Malyshevsky, Ivan [Малишевський, Іван; Malyševs'kij], b 25 July 1828 in Nehnevychi, Minsk gubernia in Belarus, d 23 January 1897 in Kyiv. Church historian. He studied at the Kyiv Theological Academy and was later a lecturer and professor (1861–97) of Russian church history there. A member of the Historical Society of Nestor the Chronicler, he published his research in the society’s Chteniia v Istoricheskom obshchestve Nestora-letopistsa, in the academy’s Trudy Kievskoi dukhovnoi akademii (TKDA), and in Kievskaia starina (KS). His works in TKDA included studies on the relations of Kyivan Rus’ with the Roman church during the reign of Prince Volodymyr the Great (1863, no. 2), on the legend of Saint Andrew’s visit to Rus’ (1866, no. 6), on Jews in Southern Rus’ and Kyiv in the 10th to 12th centuries (1878), on the identity of the first metropolitan of Kyiv (1883, no. 10), on Kyiv church sobors (1884, no. 12), on Saint Cyril and Saint Methodius (1885), and on the Varangians in the initial history of Christianity in Kyiv (1887, no. 12); and in KS, on the ancestry of Princess Olha (1889, nos 7–8).

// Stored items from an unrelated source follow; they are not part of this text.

Calculated properties

Compound, Space group, Method, Average volume per atom [Å³ per atom], lab value
ordered Sr1.5Ca0.5LaTe3, #12, r2SCAN+rVV10, 34.8, -
HgGaSBr, #156, r2SCAN+rVV10, 26.6, -
Ba2Pd4AgSn3, #115, r²SCAN, 24.2, -
Pd4Au3Sb, #139, r²SCAN, 16.6, -
Ba2SrAs2, P-3m1, r2SCAN+rVV10, 36.0, -
GaSnO(BO3), Pnma, r²SCAN, 12.1, -
Ba2CdBi2, #36, r2SCAN+rVV10, 39.3, -
Ca2MnIr4P3, #115, r²SCAN, 16.2, -
LiCuIn2S4, #82, r²SCAN, 21.9, -
Na4ScIn3Si8O24, #5, r²SCAN, 11.6, -
VFeRuPt, #47, r²SCAN, 13.7, -
MoCoNi2, #63, r²SCAN, 11.6, -
BaPdPtAl2, P4/nmm, r²SCAN, 21.1, -
ZrAuInGa, #47, r²SCAN, 19.1, -
K2NaCrH6, Fm-3m, r²SCAN, 13.3, -
Ba2VO3(PO4), #8, r²SCAN, 17.5, -
Y8SbAs3Te4, #166, r2SCAN+rVV10, 27.4, -
NiInSn3, C2/m, r²SCAN, 22.8, -
Mg3CuSn, #51, r²SCAN, 20.4, -
Mg5Sn2, Cmcm, r²SCAN, 23.8, -
K2Au2NpSe4, #12, r2SCAN+rVV10, 25.9, -
C6H10NNaO9S, #2, r2SCAN+rVV10, 9.2, "volume = 9.87 Å³/atom (296 K, diffraction)"
YAl4Sn, F-43m, r²SCAN, 19.9, -
Mg4Pt2GaSi, #187, r²SCAN, 17.3, -
K3Tb2SbTe6, C2/m, r2SCAN+rVV10, 35.1, -
IrPtB, Fdd2, r²SCAN, 12.5, -
La4Sb2N, #139, r2SCAN+rVV10, 29.3, -
Ac2H2SeS, #164, r²SCAN, 21.2, -
TiTcGa, #107, r²SCAN, 14.8, -
Sr3Au2Al9, #71, r²SCAN, 21.4, -
PdCuGa6, #12, r²SCAN, 16.8, -
K3Y3SnS8, #166, r2SCAN+rVV10, 26.7, -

When Ti3Pd (Cmcm) is calculated with HSE, the mean density of states in a window of roughly ±0.2 eV centred on EF is 0.665 states/eV per atom.
When In3AlP3As (Amm2, #38) (+2.4% isotropic strain within the (010) plane) is calculated with r²SCAN+D3(BJ)-ATM (remark: without LO-TO splitting), the highest Γ-point phonon frequency is 395 1/cm.
When La4SnS3 (I4/mmm, #139) is calculated with GGA-PBEsol, the compression modulus is 73 GPa.
We ran GGA-PBEsol on K2NaLiSSe (Pmm2) (-1% biaxial strain in the (100) plane) and found that its total (electronic + ionic) dielectric constant is 10.
We ran GGA-PBEsol on BeZn3O4 (I-42m, #121) (external pressure of 2.5 GPa) (remark: without LO-TO splitting) and found that its highest Γ-point phonon frequency is 690 1/cm.
When Y3CuSi2Al3 (P-62m, #189) (with the lattice vectors of Y3CuGa2Al3) is calculated with BLYP, the mean density of states in a window of roughly ±0.2 eV centred on EF is 0.506 states/eV per atom.
We ran r²SCAN on ordered BaSi0.5Ge0.5 (Amm2, #38) and found that its volumetric mass density is 4.821 g/cm^3, its mean NN distance is 3.003 Å, its a is 4.230 Å, its lattice parameter b is 5.082 Å, its cell parameter along the c axis is 12.03 Å and its ⟨dNN⟩ (Si site, 2-fold coordination) is 2.574 Å.
When CaPtCN (P4/nmm, #129) is calculated with HSE (remark: doubtful: it includes the strain energy of another functional's geometry), the ΔHf is -0.4 eV per atom.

First-principles data

| Crystal | Space group | Theory | Remark | Mixing energy relative to Ba2As and Ba2Sb in the I4/mmm structure [meV/atom] |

His major works are monographs on Patriarch Meletios Pegas and his involvement in the Rus’ church (1872) and on western Rus’ and its defense of its faith and nationality (2 vols, 1897, 4 edns). He also wrote about Patriarch Jeremiah and Prince Kostiantyn Vasyl Ostrozky and an article on the history of the Kyiv Theological Academy (TKDA, 1869).